With respect to the other five product categories, the Tribunal determined that the steel goods are either (i) not being imported in such increased quantities as to cause or threaten to cause serious injury to the domestic industry, or (ii) notwithstanding the existence of a significant increase in imports, the increase is neither causing nor threatening to cause serious injury or threat thereof. Accordingly, the Tribunal concluded that safeguard measures are not warranted for:
- Concrete reinforcing bar;
- Energy tubular products;
- Hot-rolled sheet;
- Pre-painted steel; and
- Wire rod.
The Tribunal’s report will now be considered by the Minister of Finance and Cabinet, who have only have a few weeks before the provisional duties expire to decide whether to impose “definitive” long-term safeguard measures (i.e., for a period of three years) on heavy steel plate and stainless steel wire and, if so, how such measures should be implemented.

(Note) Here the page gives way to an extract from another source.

eV above the valence-band top and 7.87 eV below the conduction-band bottom. (+1/0) isn't settled, and came out 1.61 eV above the valence-band top and 6.50 eV below the conduction-band bottom. (0/−1) lies 2.46 eV above the valence-band top and 5.65 eV below the conduction-band bottom. (−1/−2) lies 3.17 eV above the valence-band top and 4.94 eV below the conduction-band bottom.", "Counting from the valence-band top, the study from r²SCAN's energies, in HSE06's gap of 6.6 eV, has (+1/0) at 0.65 eV; (0/−1) unsettled at 1.07 eV; (−1/−2) at 2.65 eV. That puts (+1/0) 5.97 eV and (−1/−2) 3.97 eV below HSE06's conduction-band bottom. That study's energy at a charge of −1 isn't plain r²SCAN's, whose self-interaction tends to spread a carrier. The trapped hole's energy is taken from its orbital, as calculated in the same structure without that carrier. Not all of that study's levels are settled.", "At a charge of −2, it has 1 O at 1.58 Å and 3 N at 1.74 Å, where Si had 1 O at 1.61 Å and 3 N at 1.72 Å. At a charge of −1, with one unpaired electron and 76% of the atoms' spin on one N, it has 1 O at 1.55 Å and 3 N at 1.71 to 1.85 Å, where Si had 1 O at 1.61 Å and 3 N at 1.72 Å. At a charge of 0, with two unpaired electrons and 76% of the atoms' spin on two N, it has 1 O at 1.53 Å and 3 N at 1.68 to 1.79 Å, where Si had 1 O at 1.61 Å and 3 N at 1.72 Å. At a charge of +1, with three unpaired electrons and 77% of the atoms' spin on three N, it has 1 O at 1.51 Å and 3 N at 1.76 Å, where Si had 1 O at 1.61 Å and 3 N at 1.72 Å. At a charge of +2, it has 1 O at 1.45 Å and 2 N at 1.56 to 1.83 Å, where Si had 1 O at 1.61 Å and 3 N at 1.72 Å (of which 1 N is now 2.42 Å away), and lies 0.6 Å off the site, and one N atom has moved 1.3 Å off its site, and two N have formed a bond of 1.23 Å.", "The defect's own relaxation in DD-RSH-CAM gained 0.21 eV at +2, 0.11 eV at +1, 0.24 eV at 0, 0.04 eV at −1 and 0.03 eV at −2. With self-interaction taken out, the study in r²SCAN traps a hole 2.65 eV from the valence-band top, at a charge of −1. Methods can differ by half an eV or more on such a carrier, even on one structure.", "At a charge of −1 the defect can capture an electron from the conduction-band bottom, which frees 4.94 eV. The atoms then move, by 1.2 amu^½ Å in mass-weighted distance, and give 1.25 eV to phonons, so the emission peaks at 3.69 eV. Of that relaxation, 0.30 eV is the correction for the cell's size, mostly for the ions' polarisation beyond it. The motion and its forces are only those within the cell. By the forces that set off that motion, the phonons' mean energy is 102 meV, and so the Huang–Rhys factor is 12. That makes the band 0.84 eV wide at half its height in the cold, and 0.86 eV at 300 K. The two states' parabolas cross 2.7 eV up, which is the classical barrier to capture without light. Any error in DD-RSH-CAM's gap passes into these energies. Stiff modes rule the phonons' mean energy, so the Huang–Rhys factor is a lower bound. This hybrid's light, as it's calculated here, wasn't checked against measurement.", "That near the valence-band top, and at so high a charge, (+2/+1) may not lie in the gap at all, given the error of the correction for the cell's size.", "In our tests on nine oxides of Zn, Cd or main-group metals, DD-RSH-CAM's gap was always wider than the measured one, by 0.7 eV on average. So this gap may be too wide, and levels may lie nearer one edge or both than is given.", "This Be has no valence electron left to give once the defect's charge is −2, so at +2 the further holes are on the host's atoms."]}, "run_times": ["HSE06 single point, with a search for lower states, in our DFT code (80 atoms): 199 s on 8 vCPUs (AMD EPYC).", "HSE06 relaxation, with a search for lower states, in our DFT code (80 atoms): 94 s on 8 vCPUs (AMD EPYC).", "HSE06 band edges of the host in our DFT code (10 atoms): 11 s on 16 vCPUs (AMD EPYC).", "HSE06 relaxation, with a search for lower states, in our DFT code, 7 runs (80 atoms): 15 to 35 s each on one H200.", "DD-RSH-CAM single point, with a search for lower states, in our DFT code (80 atoms): 254 s on 8 vCPUs (AMD EPYC).", "DD-RSH-CAM relaxation, with a search for lower states, in our DFT code (80 atoms): 207 s on 8 vCPUs (AMD EPYC).", "DD-RSH-CAM band edges of the host in our DFT code (10 atoms): 16 s on 16 vCPUs (AMD EPYC).", "DD-RSH-CAM relaxation, with a search for lower states, in our DFT code, 7 runs (80 atoms): 19 to 47 s each on one H200.", "HSE06 single point, with a search for lower states, in our DFT code (80 atoms): 10 s on one H200.", "DD-RSH-CAM single point, with a search for lower states, in our DFT code (80 atoms): 11 s on one H200.", "HSE06 single point of a reference in our DFT code, 2 runs (2 atoms): 10 to 11 s each on 8 vCPUs (AMD EPYC).", "r²SCAN single point, with a search for lower states, in our DFT code, 5 runs (80 atoms): 35 to 292 s each on 8 vCPUs (AMD EPYC, Intel Xeon).", "r²SCAN single point of a reference in our DFT code, 2 runs (2 atoms): 3 s each on 8 vCPUs (AMD EPYC)."]}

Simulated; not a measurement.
{"material": "amorphous SiO₂/largely crystalline HfO₂ with an oxide layer of 75% Ce and 25% Ta", "family": "dipole layers between amorphous silica and largely crystalline hafnia", "design": {"dopant": "Ce", "codopant": "Ta", "share": 25}, "added_cations_1e14_per_cm2": {"Ce": 5.44, "Ta": 1.81}, "method": "Learned potentials made this structure. NEP89 quenched the two films, and PET-MAD relaxed them, and then, with every mass set to 25 u, melted the middle of the stack at 5000 K, held it at 3200 K for 4.5 ps, cooled it to 1400 K in 9 ps and then to 100 K, and relaxed it. r²SCAN at 500 eV (PAW, Γ point, dipole correction) then relaxed it for up to 12 steps, towards 0.12 eV/Å. Atoms tagged 0 stayed where the potentials put them, and those tagged 2 moved as one body. The undoped stacks' and crystalline oxides' values were calculated beforehand in the DFT code, with the same PAW files. A threshold shift is the vacuum step of a blank, which is the same stack with a layer of HfO₂, less this stack's.", "check_against_measurements": "This method missed its check: for six elements, differences between mean shifts were 0.32 V off, where 0.25 was allowed and predicting no change gives 0.44. That supports a large change's direction, and not its size. The other quantities are unchecked. No measured shift was compared for Ce.", "limits": "There is no silicon channel, gate metal or fixed charge, and the layer was put at the interface by hand. The potentials have no explicit long-range electrostatics. PET-MAD's energies favour large dipoles more than r²SCAN's do, so it probably exaggerates differences between layers. The slab's free faces can set its gap. The melt's height is fixed by an assumed volume for each oxide, which the added thickness mostly repeats.", "note": "This is one small glass. Its step scatters from glass to glass by 0.6 to 1.2 V, depending on the layer, so only the mean of many is a prediction. A state's shares are as the DFT code divides it among the atoms, and another division would give other shares.", "zero_of_the_shifts": "The blank only adds HfO₂ to HfO₂, which should shift nothing, yet its vacuum step lies 0.26 ± 0.05 V from that of the stack with no layer, for an unknown cause. So the zero of these shifts is unsure by about that much, and those from the blank were mostly more negative than the measured ones.", "threshold_shift_of_all_cells_V": {"mean": -0.373, "standard_error": 0.055, "cells": 120, "mean_from_the_stack_with_no_layer": -0.098}, "r2SCAN": {"vacuum_step_hafnia_less_silica_eV": -1.441, "slab_gap_eV": 1.763, "highest_filled_state_shares": {"O": 0.83, "Si": 0.01, "Hf": 0.01, "Ta": 0.0, "Ce": 0.15}, "lowest_empty_state_shares": {"O": 0.04, "Si": 0.0, "Hf": 0.0, "Ta": 0.0, "Ce": 0.95}, "threshold_shift_V": -0.562, "largest_force_left_eV_per_angstrom": 0.124, "dopants": {"Ce": {"effective_coordination_number": 5.12, "oxygen_bond_angstrom": 2.224, "share_of_its_oxygens_on_Si": 0.44, "share_of_its_oxygens_on_Hf": 0.28}, "Ta": {"effective_coordination_number": 4.31, "oxygen_bond_angstrom": 1.883, "share_of_its_oxygens_on_Si": 0.38, "share_of_its_oxygens_on_Hf": 0.12}}, "Si_O_Si_bridges": 40, "oxygens_on_one_Si": 16, "O_O_bonds": 0}, "structure_from_the_learned_potentials": {"cell_angstrom": [10.5, 10.5, 30.0], "elements": "O O Si O Si Si Si O O O O Si O O O O O O O Si O Si O Si O Si Si O O Si O Si O O O O O Si O O Si O Si Si O O Si O O O O Si Si O O O Si O Si O O O O O O O O Si O Si Si O Hf O O Hf O Hf O O Hf O Hf O O O O O Hf Hf O O Hf O O O O Hf O O Hf O O O O O O O Hf Hf O O O O Hf O Hf O Hf Hf O O Hf Hf Hf O O Hf O O Hf O Hf O O O O Hf O Hf O O O O O Ta Ce O O Ce Ta Ce Ce O O Ce O O O O O Ce O O O O O O O", "tags": "0111000110110110100101010110110110111100010001011111101100011000100111012211111112222121122112112121121111221221212222211222112122222111221121211111111111111111111111111", "positions_angstrom": [[1.367, 3.552, 9.087], [0.091, 5.126, 10.611], [6.831, 4.966, 9.641], [10.012, 2.9, 15.06], [2.68, 0.043, 7.292], [1.785, 3.06, 7.591], [7.221, 2.867, 5.976], [6.36, 10.258, 14.43], [8.814, 9.839, 11.051], [1.906, 1.447, 7.524], [6.099, 9.801, 11.397], [4.808, 8.963, 11.94], [5.672, 4.278, 8.679], [9.009, 5.764, 12.623], [5.186, 7.547, 12.598], [3.459, 10.0, 8.638], [1.629, 0.307, 13.972], [0.466, 3.497, 6.666], [2.461, 7.602, 8.618], [3.399, 0.893, 16.855], [6.526, 1.433, 5.575], [10.175, 7.84, 17.874], [8.234, 2.994, 7.328], [7.386, 10.322, 10.543], [9.153, 5.465, 6.598], [3.086, 3.94, 12.71], [8.376, 2.664, 11.216], [6.089, 9.77, 6.809], [8.279, 2.648, 12.868], [3.027, 10.064, 14.22], [8.081, 5.749, 8.917], [10.219, 9.096, 10.794], [0.028, 8.666, 14.329], [5.876, 3.805, 6.189], [0.606, 9.705, 11.984], [9.842, 7.543, 10.908], [6.024, 5.98, 10.631], [0.73, 3.653, 10.566], [10.291, 7.312, 7.911], [7.688, 7.738, 7.386], [4.943, 3.433, 7.5], [7.446, 1.426, 10.707], [8.811, 6.591, 7.719], [9.366, 3.856, 6.446], [3.839, 0.305, 6.144], [3.785, 8.541, 10.761], [5.399, 0.698, 6.541], [0.972, 4.669, 17.171], [6.289, 5.318, 13.208], [3.904, 5.211, 12.04], [1.078, 6.509, 12.618], [10.273, 6.235, 11.724], [5.314, 5.991, 12.101], [5.242, 8.067, 8.599], [7.578, 3.917, 10.616], [5.141, 4.666, 17.494], [3.756, 8.474, 9.17], [8.5, 3.417, 5.056], [6.584, 8.789, 7.976], [1.875, 3.477, 11.693], [1.003, 7.718, 16.991], [1.533, 9.385, 6.996], [3.312, 3.668, 7.289], [7.314, 9.8, 9.025], [6.731, 3.978, 19.338], [0.505, 9.265, 9.388], [5.182, 1.82, 7.731], [0.261, 10.043, 13.545], [10.338, 9.065, 19.027], [8.899, 1.988, 14.266], [1.046, 8.33, 8.174], [9.952, 2.627, 10.79], [8.492, 9.641, 23.409], [4.994, 0.577, 24.936], [4.969, 6.816, 20.979], [1.56, 0.13, 19.5], [1.442, 9.36, 21.176], [5.011, 5.308, 19.486], [8.756, 7.857, 17.184], [5.006, 9.343, 21.28], [10.263, 2.589, 20.854], [10.239, 5.509, 23.128], [1.487, 4.39, 23.413], [3.242, 0.253, 23.125], [3.24, 5.5, 23.118], [6.759, 6.468, 19.282], [10.242, 0.258, 23.117], [10.29, 4.116, 19.59], [1.494, 5.228, 19.51], [6.742, 6.976, 24.51], [1.49, 0.575, 24.938], [5.177, 2.943, 15.539], [5.051, 0.184, 19.57], [1.487, 3.017, 24.887], [2.684, 2.324, 16.831], [7.618, 1.879, 15.24], [4.986, 3.019, 24.891], [8.436, 5.254, 19.6], [3.239, 2.975, 22.931], [7.474, 7.509, 14.708], [6.756, 2.673, 20.87], [8.489, 5.829, 24.944], [2.867, 8.6, 14.83], [1.608, 4.128, 21.286], [3.262, 6.572, 19.052], [3.227, 1.257, 19.4], [10.24, 8.232, 22.93], [6.74, 8.23, 22.927], [6.739, 7.941, 20.764], [10.241, 6.979, 24.516], [4.991, 5.827, 24.932], [3.165, 4.052, 19.259], [10.242, 2.982, 22.93], [8.394, 4.116, 21.293], [3.242, 6.974, 24.506], [3.241, 8.226, 22.922], [10.242, 1.725, 24.511], [6.742, 0.258, 23.12], [6.742, 1.723, 24.515], [3.237, 2.72, 20.832], [8.493, 1.57, 20.998], [8.492, 0.576, 24.937], [1.491, 9.64, 23.409], [3.241, 1.724, 24.515], [10.231, 7.951, 20.849], [4.963, 4.12, 21.218], [8.49, 8.271, 24.883], [3.276, 7.898, 20.822], [4.99, 8.268, 24.88], [8.493, 3.017, 24.885], [4.99, 4.386, 23.412], [6.742, 5.505, 23.121], [8.491, 4.392, 23.415], [10.302, 1.157, 19.259], [1.496, 1.563, 21.08], [8.599, 9.357, 21.151], [1.493, 8.269, 24.882], [4.992, 9.64, 23.409], [5.028, 1.576, 21.075], [8.44, 0.154, 19.394], [1.493, 5.828, 24.939], [9.543, 0.577, 13.82], [6.736, 2.978, 22.934], [8.559, 6.811, 21.006], [8.668, 4.242, 17.708], [7.865, 5.852, 14.144], [3.343, 8.13, 17.216], [3.095, 6.304, 16.017], [2.489, 4.429, 14.145], [1.328, 6.946, 14.666], [9.861, 4.364, 16.267], [7.222, 9.185, 16.276], [6.631, 3.078, 17.042], [7.765, 4.524, 15.456], [4.149, 2.715, 12.889], [3.312, 4.21, 16.238], [4.877, 0.728, 17.531], [5.308, 8.353, 16.912], [8.261, 0.096, 17.387], [6.768, 1.404, 19.204], [4.024, 10.02, 12.912], [5.643, 1.5, 13.869], [10.18, 6.576, 18.988], [1.462, 6.789, 20.88], [3.374, 9.215, 19.329], [3.802, 0.541, 15.258], [2.272, 10.328, 17.37], [6.713, 9.335, 19.312], [9.852, 5.884, 15.172]]}, "structure_after_r2SCAN": {"cell_angstrom": [10.5, 10.5, 30.0], "elements": "O O Si O Si Si Si O O O O Si O O O O O O O Si O Si O Si O Si Si O O Si O Si O O O O O Si O O Si O Si Si O O Si O O O O Si Si O O O Si O Si O O O O O O O O Si O Si Si O Hf O O Hf O Hf O O Hf O Hf O O O O O Hf Hf O O Hf O O O O Hf O O Hf O O O O O O O Hf Hf O O O O Hf O Hf O Hf Hf O O Hf Hf Hf O O Hf O O Hf O Hf O O O O Hf O Hf O O O O O Ta Ce O O Ce Ta Ce Ce O O Ce O O O O O Ce O O O O O O O", "tags": "0111000110110110100101010110110110111100010001011111101100011000100111012211111112222121122112112121121111221221212222211222112122222111221121211111111111111111111111111", "positions_angstrom": [[1.367, 3.552, 9.087], [0.102, 4.741, 10.965], [6.935, 4.808, 9.626], [10.263, 2.772, 14.977], [2.68, 0.043, 7.292], [1.785, 3.06, 7.591], [7.221, 2.867, 5.976], [6.486, 10.009, 14.768], [8.79, 9.21, 11.036], [1.906, 1.447, 7.524], [6.194, 9.551, 11.461], [4.862, 8.758, 11.958], [5.672, 4.278, 8.679], [9.094, 5.999, 12.658], [5.149, 7.302, 12.566], [3.459, 10.0, 8.638], [1.799, 0.157, 13.954], [0.466, 3.497, 6.666], [2.461, 7.602, 8.618], [3.692, 0.634, 16.985], [6.526, 1.433, 5.575], [10.494, 7.609, 17.992], [8.234, 2.994, 7.328], [7.496, 10.038, 10.609], [9.153, 5.465, 6.598], [3.334, 3.525, 12.662], [8.573, 2.465, 11.174], [6.089, 9.77, 6.809], [8.573, 2.68, 12.814], [3.179, 9.929, 14.308], [8.081, 5.749, 8.917], [10.35, 8.87, 10.802], [0.215, 8.559, 14.322], [5.876, 3.805, 6.189], [0.655, 9.64, 11.948], [10.469, 7.28, 10.844], [6.212, 5.748, 10.733], [0.868, 3.381, 10.616], [10.291, 7.312, 7.911], [7.688, 7.738, 7.386], [4.943, 3.433, 7.5], [7.714, 1.098, 10.958], [8.811, 6.591, 7.719], [9.366, 3.856, 6.446], [3.839, 0.305, 6.144], [3.803, 8.511, 10.766], [5.399, 0.698, 6.541], [1.273, 4.472, 16.935], [6.43, 5.192, 13.316], [4.097, 4.858, 12.054], [1.285, 6.18, 12.828], [10.506, 6.052, 11.865], [5.438, 5.743, 12.156], [5.242, 8.067, 8.599], [7.728, 3.616, 10.414], [5.448, 4.471, 17.519], [3.756, 8.474, 9.17], [8.5, 3.417, 5.056], [6.584, 8.789, 7.976], [2.105, 3.118, 11.629], [1.299, 7.533, 17.068], [1.533, 9.385, 6.996], [3.312, 3.668, 7.289], [7.314, 9.8, 9.025], [7.09, 3.718, 19.365], [0.505, 9.265, 9.388], [5.182, 1.82, 7.731], [0.413, 9.931, 13.523], [10.676, 8.827, 19.133], [9.124, 1.915, 14.179], [1.046, 8.33, 8.174], [10.128, 2.29, 10.702], [8.876, 9.379, 23.489], [5.378, 0.314, 25.017], [5.331, 6.564, 21.021], [1.92, -0.104, 19.589], [1.811, 9.109, 21.265], [5.374, 5.064, 19.548], [9.067, 7.591, 17.326], [5.388, 9.074, 21.343], [10.623, 2.349, 20.919], [10.623, 5.247, 23.208], [1.871, 4.128, 23.493], [3.626, -0.009, 23.205], [3.624, 5.238, 23.199], [7.145, 6.202, 19.372], [10.626, -0.004, 23.197], [10.689, 3.854, 19.608], [1.877, 4.999, 19.693], [7.125, 6.714, 24.59], [1.873, 0.313, 25.018], [5.444, 2.698, 15.581], [5.397, -0.104, 19.682], [1.871, 2.755, 24.968], [3.202, 2.148, 17.127], [7.861, 1.755, 15.158], [5.37, 2.756, 24.972], [8.816, 4.993, 19.655], [3.623, 2.712, 23.011], [7.579, 7.369, 14.873], [7.099, 2.424, 20.931], [8.872, 5.566, 25.024], [3.044, 8.494, 14.986], [1.952, 3.868, 21.392], [3.563, 6.328, 19.137], [3.632, 1.002, 19.49], [10.624, 7.969, 23.011], [7.124, 7.968, 23.007], [7.126, 7.668, 20.834], [10.625, 6.717, 24.596], [5.374, 5.565, 25.013], [3.537, 3.829, 19.4], [10.626, 2.72, 23.01], [8.785, 3.856, 21.344], [3.625, 6.711, 24.586], [3.624, 7.964, 23.002], [10.626, 1.463, 24.591], [7.126, -0.005, 23.2], [7.125, 1.461, 24.595], [3.624, 2.458, 20.921], [8.84, 1.329, 21.067], [8.876, 0.313, 25.017], [1.874, 9.378, 23.489], [3.625, 1.461, 24.596], [10.598, 7.71, 20.949], [5.367, 3.87, 21.29], [8.874, 8.008, 24.963], [3.63, 7.646, 20.902], [5.374, 8.006, 24.961], [8.876, 2.755, 24.965], [5.374, 4.123, 23.492], [7.125, 5.242, 23.201], [8.875, 4.13, 23.495], [10.652, 0.909, 19.366], [1.872, 1.327, 21.142], [8.956, 9.1, 21.239], [1.877, 8.007, 24.962], [5.376, 9.377, 23.489], [5.389, 1.312, 21.194], [8.791, -0.076, 19.489], [1.877, 5.566, 25.019], [9.7, 0.482, 13.724], [7.12, 2.716, 23.014], [8.947, 6.546, 21.072], [9.009, 4.073, 17.719], [8.024, 5.784, 14.207], [3.662, 7.892, 17.288], [3.327, 6.116, 15.978], [2.794, 3.904, 14.146], [1.496, 6.855, 14.812], [10.107, 4.217, 16.198], [7.402, 8.943, 16.579], [6.948, 3.003, 17.008], [7.983, 4.375, 15.488], [4.423, 2.317, 12.768], [3.578, 3.987, 16.186], [5.138, 0.118, 17.561], [5.635, 7.786, 17.162], [8.6, -0.116, 17.486], [7.068, 1.118, 19.295], [4.192, 9.8, 13.022], [5.877, 1.197, 13.954], [10.592, 6.335, 19.085], [1.826, 6.533, 21.044], [3.694, 8.958, 19.413], [3.934, 0.438, 15.327], [2.496, 10.143, 17.489], [7.096, 9.048, 19.355], [10.005, 5.76, 15.141]]}, "run_times": ["melt and quench of 2 cells with the learned potential PET-MAD, 64 runs (169 atoms): 2,068 to 5,326 s each on 4 vCPUs (AMD EPYC, Intel Xeon).", "r²SCAN relaxation, 127 runs (169 atoms): 461 to 5,617 s each on 16 vCPUs (AMD EPYC, Intel Xeon).", "HSE06 single point, 4 runs (169 atoms): 771 to 1,297 s each on 16 vCPUs (AMD EPYC, Intel Xeon)."]}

For the five product categories for which the Tribunal found that safeguard measures at not warranted, it is reasonable to expect that (i) the provisional safeguard measures will be discontinued, and (ii) a process will be established for the prompt refund of import surtaxes that have been paid by importers during the provisional period .
The basis in Canadian law for such a refund is section 58 of the Customs Tariff, which provides as follows: “For the purpose of carrying out Article 6 of the Agreement on Safeguards in Annex 1A of the World Trade Organization Agreement, the Governor in Council may, on the recommendation of the Minister [of Finance], by order, refund any surtaxes imposed under an order made under subsection 55(1) on the basis of a report made by the Minister [of Finance]”. (The Order Imposing a Surtax on the Importation of Certain Steel Goods was made under subsection 55(1) of the Customs Tariff.)
The relevant part of Article 6 of the WTO Agreement on Safeguards (as referenced above) provides that provisional safeguard measures “should take the form of tariff increases to be promptly refunded if the subsequent investigation … does not determine that increased imports have caused or threatened to cause serious injury to a domestic industry”.
Thus, in order to ensure compliance with Canada’s WTO obligations, the Governor in Council must make an Order in Council to establish the refund process pursuant to section 58 of the Customs Tariff. It remains to be seen whether importers will be paid interest on the amounts they are refunded in the same way that importers are paid interest on refunds of provisional anti-dumping and countervailing duties under subsection 66(3) of the Customs Act and subsection 8(2) of the Special Import Measures Act.